If a line in the data below holds the word "with", copy it.

+++ Data provided +++

When H2 (solid, P63/mmc) is measured, the band gap is 15.0 eV (solid molecular hydrogen). When H in P63/mmc is calculated with HSE06+D3, the theoretical smallest direct gap is 10.02 eV.
When In2GaAlO6 in P-6m2 (external pressure of 5 GPa) is calculated with DFT-HSE06, the theoretical smallest direct gap is 4.058 eV.
We ran M08-HX on BeCd3S4 in P-43m (ε_biax = +1% in the (001) plane, all other strains zero) and found that its theoretical smallest direct gap is 4.780 eV.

+++

> [Task response]:
When H2 (solid, P63/mmc) is measured, the band gap is 15.0 eV (solid molecular hydrogen). When H in P63/mmc is calculated with HSE06+D3, the theoretical smallest direct gap is 10.02 eV.
When In2GaAlO6 in P-6m2 (external pressure of 5 GPa) is calculated with DFT-HSE06, the theoretical smallest direct gap is 4.058 eV.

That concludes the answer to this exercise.